I thought I might try using the data directly via ImageClassifierData.from_arrays, which would also give me the chance to dig a little into numpy itself.
So after some tweaking here and there, I finally was able to get a first learn.fit call to work (or to be more accurate, just not to throw an error). What I haven’t found is a way to apply data augmentation. So far I’ve just tried the “transforms_side_on” variant (although I am aware that not all image manipulations - side-flips for instance - in there would apply for digit recognition) just to see if that would work, but I just got an error from learn.fit.
Could anybody suggest how I could add data augmentation on this?
Jose, in your notebook comments you say: “We repeat the only channel so we will have 3 channels.” The MNIST data is black and white (i.e. one channel). I don’t really understand what you are you trying to achieve by converting this to three channels.
Also, I believe that it’s standard practice to apply some kind of transformation to this kind of data. Typically, people would employ “normalisation”, dividing the train (and test) values by 255, to place everything on a scale between 0 and 1. Note that the pixel values are all originally between 0 (white) and 255 (black).
I hope that helps get you on track, but if not you could always check out the many excellent Kaggle kernels on this very popular dataset.
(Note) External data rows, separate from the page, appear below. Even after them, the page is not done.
Computed values

Crystal	Symmetry	Case	Theory	Remark	Result
filled skutterudite CaFe₄Sb₁₂	-	neutral calcium self-interstitial (Caᵢ), 34-atom host supercell, chemical potentials taken from the elemental phases	MACE-MPA-0 (machine-learned potential)	-	energy of formation 0.69 eV
potassium metaniobate	Pm	lanthanum incorporated on the niobium sublattice (La_{Nb}), 1 out of 6	DFT-LDA	doubtful: it includes the strain energy of another functional's geometry	energy of substitution 4.47 eV
ZrNb₅N₆	P-6m2	neutral vacant niobium site (Va_{Nb}) (site 3 of 3), supercell size: 48 atoms	BLYP	-	DOS within ~0.4 eV of EF 0.303 states/eV per atom
GdCuS2	P21/c	(110) surface, 9.3 Å film	HSE12s	-	EA 3.05 eV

Computed values

[the study of a defect (r²SCAN, against HSE06's band edges)] ordered Ga0.5Al0.5As0.5P0.5 (R3m), Pd_{Al}: energy of formation of the defect with the Fermi energy at the gap centre, in the growth limit that favours it = 2.21 eV
[the study of a defect (r²SCAN, against HSE06's band edges)] ordered Cd0.5Zn0.5SiAs2 (I-4), Sb_{Si}: energy of formation of the defect with the Fermi energy at the gap centre, in the growth limit that favours it = 0.86 eV, formation energy of the defect on its preferred site (Fermi level at midgap, most favourable chemical potentials) = 0.86 eV
[the study of a defect (r²SCAN, against HSE06's band edges)] ferroelectric barium aluminate, Li_{i}: energy of formation of the defect with the Fermi energy at the gap centre, in the growth limit that favours it = -1.20 eV, formation energy of the interstitial with the Fermi level at midgap, referenced to the pure element = -1.55 eV
[the study of a defect (r²SCAN, against HSE06's band edges)] 2H-SiC (P63mc), Fe on Si's site: energy of formation of the defect with the Fermi energy at the gap centre, in the growth limit that favours it = 3.03 eV
[the study of a defect (r²SCAN+rVV10, against HSE06's band edges, with one trapped carrier's self-interaction removed)] ordered Cd0.875Zn0.125Te (F-43m), Cu_{Cd}: energy of formation of the defect with the Fermi energy at the gap centre, in the growth limit that favours it = 0.20 eV, formation energy of the defect on its preferred site (Fermi level at midgap, most favourable chemical potentials) = 0.20 eV
[the study of a defect (r²SCAN, against HSE06's band edges)] ordered ZnSiSb0.5As1.5 (C2), In_{Si}: energy of formation of the defect with the Fermi energy at the gap centre, in the growth limit that favours it = 0.25 eV
[the study of a defect (r²SCAN, against HSE06's band edges)] Bi2ZrO5 (Pnma), Ni_{i}: energy of formation of the defect with the Fermi energy at the gap centre, in the growth limit that favours it = 1.96 eV, formation energy of interstitial Ni at mid-gap, referenced to elemental Ni = 1.76 eV
[the study of a defect (r²SCAN+rVV10, against HSE06's band edges)] ordered GeTe0.25Se0.75 (Pmn2_1), Si_{Se}: energy of formation of the defect with the Fermi energy at the gap centre, in the growth limit that favours it = 1.57 eV, formation energy of the defect on its preferred site (Fermi level at midgap, most favourable chemical potentials) = 1.57 eV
First-principles data

crystal	symmetry	system	method	result
cobalt phosphosulfide	#14	(010) facet, thickness t = 13.4 Å	hybrid DFT (HSE06)	ionization energy 5.26 eV
Ir4CuGa3	I4/mmm	neutral Cu-on-Ga antisite (8-fold site), 32-atom cell, from the pure elements	SevenNet-l3i5 (machine-learned potential)	E_form 1.07 eV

Crystal; Symmetry; System; Theory; Density of states within about 0.4 eV of the Fermi energy [states/eV per atom]
NbPtSi; Pnma, no. 62; Ir substituting for Pt, 1 in every 8 substituted; PBEsol; 0.553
compound, system, method, remark, result
the gas-phase dissociation GaMe2(OPh)⁻ → GaMe2⁻ + OPh, -, ωB97M-V//ωB97X-D3(BJ), not checked against measurements, dissociation energy at 0 K 2.89 eV
gas-phase dissociative ionization e⁻ + CuCp(NCMe) → Cu(NCMe) + Cp⁺ + 2 e⁻, NCMe: acetonitrile, PBE0-D3(BJ)//ωB97X-D3(BJ), not checked against measurements, thermochemical threshold energy at 0 K 11.57 eV
the gas-phase ligand exchange Ga(CH3)3 + Al(C2H5)3 → Ga(C2H5)(CH3)2 + Al(C2H5)2(CH3), -, ωB97M-V//ωB97X-D3(BJ), not checked against measurements, reaction enthalpy at 298 K -3.6 kJ/mol; Gibbs energy of reaction at 100 °C and 1 bar -12.1 kJ/mol; Gibbs energy of reaction at 200 °C and 1 bar -14.6 kJ/mol; Gibbs energy of reaction at 300 °C and 1 bar -17.0 kJ/mol; Gibbs energy of reaction at 400 °C and 1 bar -19.5 kJ/mol
a-InGaZnO (In:Ga:Zn = 4:1:1), "O atom (bonded to 3 In; 3.02 Å from the defect) at an O vacancy holding one H (charge +1; as H on metal; the missing O was bonded to 3 In and 1 Zn; nearest metals Zn at 1.9 Å, In at 2.1 Å, In at 2.2 Å, In at 2.4 Å and In at 3.6 Å)", HSE06 on r2SCAN geometries, such values missed their lab check; a learned potential made the glass, quadrupole coupling C_Q of ¹⁷O 2.29 MHz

r2SCAN meta-GGA predicts that calcium pyroantimonate (Ca2Sb2O7) (#227) has a bulk/shear modulus ratio of 1.56, a longitudinal elastic wave velocity (vl) of 7.61 km/s, a transverse speed of sound of 4.47 km/s, a Debye-averaged speed of sound of 4.96 km/s, a θD of 635 K and a minimum lattice contribution to the thermal conductivity of 1.7 W m⁻¹ K⁻¹. r2SCAN meta-GGA gives magnesium indium sulfide (MgIn2S4) (#91) an average Bader volume of Mg of 5.7 Å^3, an average Bader volume of In of 17.2 Å^3 and an average Bader volume of S of 29.0 Å^3. r2SCAN meta-GGA gives Rh5Si3 (#55) a free-carrier plasma frequency of 2.74 eV, a √⟨v_F²⟩ of 2.70 ×10⁵ m/s, a bulk resistivity × electron mean free path of 19.4 ×10⁻¹⁶ Ω m², a lowest Drude plasma frequency of 2.11 eV, a maximum plasma energy ħω_p of 3.02 eV and a product of bulk resistivity and mean free path (ρ0λ) along the optimal axis of 16.4 ×10⁻¹⁶ Ω m². r2SCAN+rVV10 predicts that molybdenum ditelluride (MoTe2) (#187) has a pressure derivative of the band gap of -104 meV/GPa, a computed bandgap volume deformation potential αV of 3.04 eV, a computed volume deformation potential of the minimum direct band gap of -0.68 eV and a bulk modulus (K) of 29.1 GPa. As measured, MoTe2 (P63/mmc) has a bulk modulus of 39.41 GPa (powder, synchrotron X-ray diffraction in a diamond anvil cell).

Computed values

Crystal; Symmetry; System; Functional; Remark; Result; observed
In2Sr3O5Se; #123; -; PBEsol; -; "elastic stiffness constant C33 94.51 GPa; elastic stiffness constant C44 16.37 GPa; Poisson's ratio (Voigt–Reuss–Hill average) 0.359; longitudinal sound velocity v_l (polycrystalline) 4.583 km/s; polycrystalline transverse sound velocity 2.151 km/s; Debye temperature Θ_D from the average sound velocity 279.4 K"; -
Cr2MnSe4; #2; -; SCAN+rVV10; doubtful; harmonic mean of the directional hole effective masses 0.418 m_0; -
Ni2Mo3; #12; -; RPA@r2SCAN; doubtful: it includes the strain energy of another functional's geometry; enthalpy of formation 0.02 eV atom⁻¹; -
Sn2Si3Ge3; #8; -; PET-OMat-S (machine-learned potential); -; average volume per atom 25.1 A^3/atom; -
wurtzite beryllia; #186; +3.6% shear, axes [0001] and [1-100]; PET-OMAD-S (machine-learned potential); -; "Tr(κ_L)/3 at 300 K 318.8 W m-1 K-1; phonon thermal conductivity perpendicular to the c-axis at 300 K 320.0 W m-1 K-1; c-axis lattice thermal conductivity at 300 K 316.5 W m-1 K-1; average lattice thermal conductivity of the isotopically pure crystal at 300 K 324.9 W m-1 K-1"; "unstrained BeO (P63mc): thermal conductivity 209 W/(m K) (311 K), thermal conductivity 272 W/(m K) (ceramic, 300 K, 2% porosity); unstrained BeO (bromellite, P63mc): thermal conductivity 370 W/(m K) (in the basal plane)"
CaPt3Al2; P6/mmm; -; PET-OMat-S (machine-learned potential); -; enthalpy of formation -1.04 eV atom⁻¹; -
Cd4SSe2Te; #160; -; PET-OMAD-S (machine-learned potential); -; "Hill-averaged shear modulus G_H 27.15 GPa; E_VRH 71.51 GPa; elastic stiffness constant C11 97.24 GPa; elastic stiffness constant C12 44.25 GPa; elastic stiffness constant C13 51.52 GPa; elastic stiffness constant C33 96.95 GPa"; -
SnGaO3; #162; -; HSE06; -; calculated band gap 2.55 eV; -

DFT results

CaAuLi (Imm2)
functional: DFT (r2SCAN)
mean atomic volume: 21.9 Å^3/atom

1T-TiS2 (P-3m1), +2% uniaxial strain along [11-20], other dimensions held
functional: HSE06+D3(BJ)
computed E_g: 0.43 eV
measured: unstrained TiS2 (CdI2 type, P-3m1): band gap 0.3 eV (single crystal)

TiOs₂Si (Fm-3m)
functional: hybrid DFT (HSE06)
remark: without LO-TO splitting
maximum zone-center phonon frequency (no LO-TO splitting): 318 cm^-1

CsNaPbF₆ (P312)
functional: SevenNet-l3i5 (machine-learned potential)
polycrystalline shear modulus in the Voigt-Reuss-Hill approximation: 7.88 GPa
Hill-averaged Young's modulus: 20.27 GPa
single-crystal elastic constant C11: 31.21 GPa
single-crystal elastic constant C12: 15.14 GPa
single-crystal elastic constant C13: 9.34 GPa
single-crystal elastic constant C33: 18.97 GPa

AuLi (Pmma)
functional: RPA@r²SCAN
remark: doubtful: it includes the strain energy of another functional's geometry
heat of formation: -0.47 eV per atom

BaAgGa₃ (I4mm), (001) plane strained biaxially by +2.4%
functional: DFT (r2SCAN)
mean atomic volume: 23.6 Å^3/atom

NbGaF6 (P312)
functional: rMS-RPBEl
mean atomic volume: 21.1 Å^3/atom

Zr₄PdPt (P4/mmm)
functional: EAM (force field)
mean atomic volume: 21.0 Å^3/atom

2H-tungsten disulfide (P6₃/mmc), applied [11-20]–[0001] shear of +3.38%
functional: BEEF-vdW
remark: without LO-TO splitting
maximum zone-center phonon frequency (no LO-TO splitting): 426 cm^-1
measured: unstrained WS2 (P63/mmc): highest zone-centre phonon 438.3 cm⁻¹ (powder, 300 K, infrared reflectance)

Ga₃Al₂BN₆ (P3m1)
functional: hybrid DFT (HSE06)
heat of formation: -0.78 eV per atom

Au₅Cd (P-62m)
functional: DFT-LDA
remark: without LO-TO splitting
maximum zone-center phonon frequency (no LO-TO splitting): 182 cm^-1

Nb₆W (C2/m)
functional: r²SCAN+rVV10
DOS near E_F (about ±0.2 eV): 1.186 states/eV per atom

BePbZn₂S₄ (I-42m), keeping the BeHgZn₂S₄ lattice
functional: hybrid DFT (HSE06)
lowest ω_opt(Γ) (< 0 if imaginary): 24.39 cm^-1

TiIrCoAl (F-43m), on the lattice of HfIrCoAl
functional: hybrid DFT (HSE06)
lowest ω_opt(Γ) (< 0 if imaginary): 147.9 cm^-1

ordered Zn₀.₅Cd₀.₅P₂ (Pc)
functional: vdW-DF-C09
remark: doubtful
hole effective mass (harmonic mean over directions): 0.577 m0

Nb4GaSiN2 (P-6m2)
functional: PET-OMat-S (machine-learned potential)
heat of formation: -0.69 eV per atom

I had to 3x the channel just to get the correct shape for the data, otherwise I would get an error either at “ImageClassifierData.from_arrays” or at “learn.fit” (I don’t remember now where that was exactly).
I checked the kaggle kernels, as you suggested, and found this one that also uses the fastai libraries via the from_array approach, I will dig into that.
Stefan — you did a really nice job with your notebook. Thank you for sharing that. Going back to Jose’s original question about possibly using data augmentation, I took your notebook and experimented with simply normalizing the data and then adding a max_zoom like this:
Without any other changes, my results improved from 0.99357 (validation)/0.99385 (test) to 0.994167 (validation)/0.99428 (test).
There’s obviously a random component to these results, but it does appear that data augmentation may possibly be effective for the MNIST dataset, even without the constraints imposed by the fact that it wouldn’t seem to make sense to rotate a handwritten digit. Naturally, there are other things that could be tried as week, either changing the size of max_zoom, changing the probability that an image will be selected for zoom, or perhaps trying something else like RandomLighting or RandomBlur.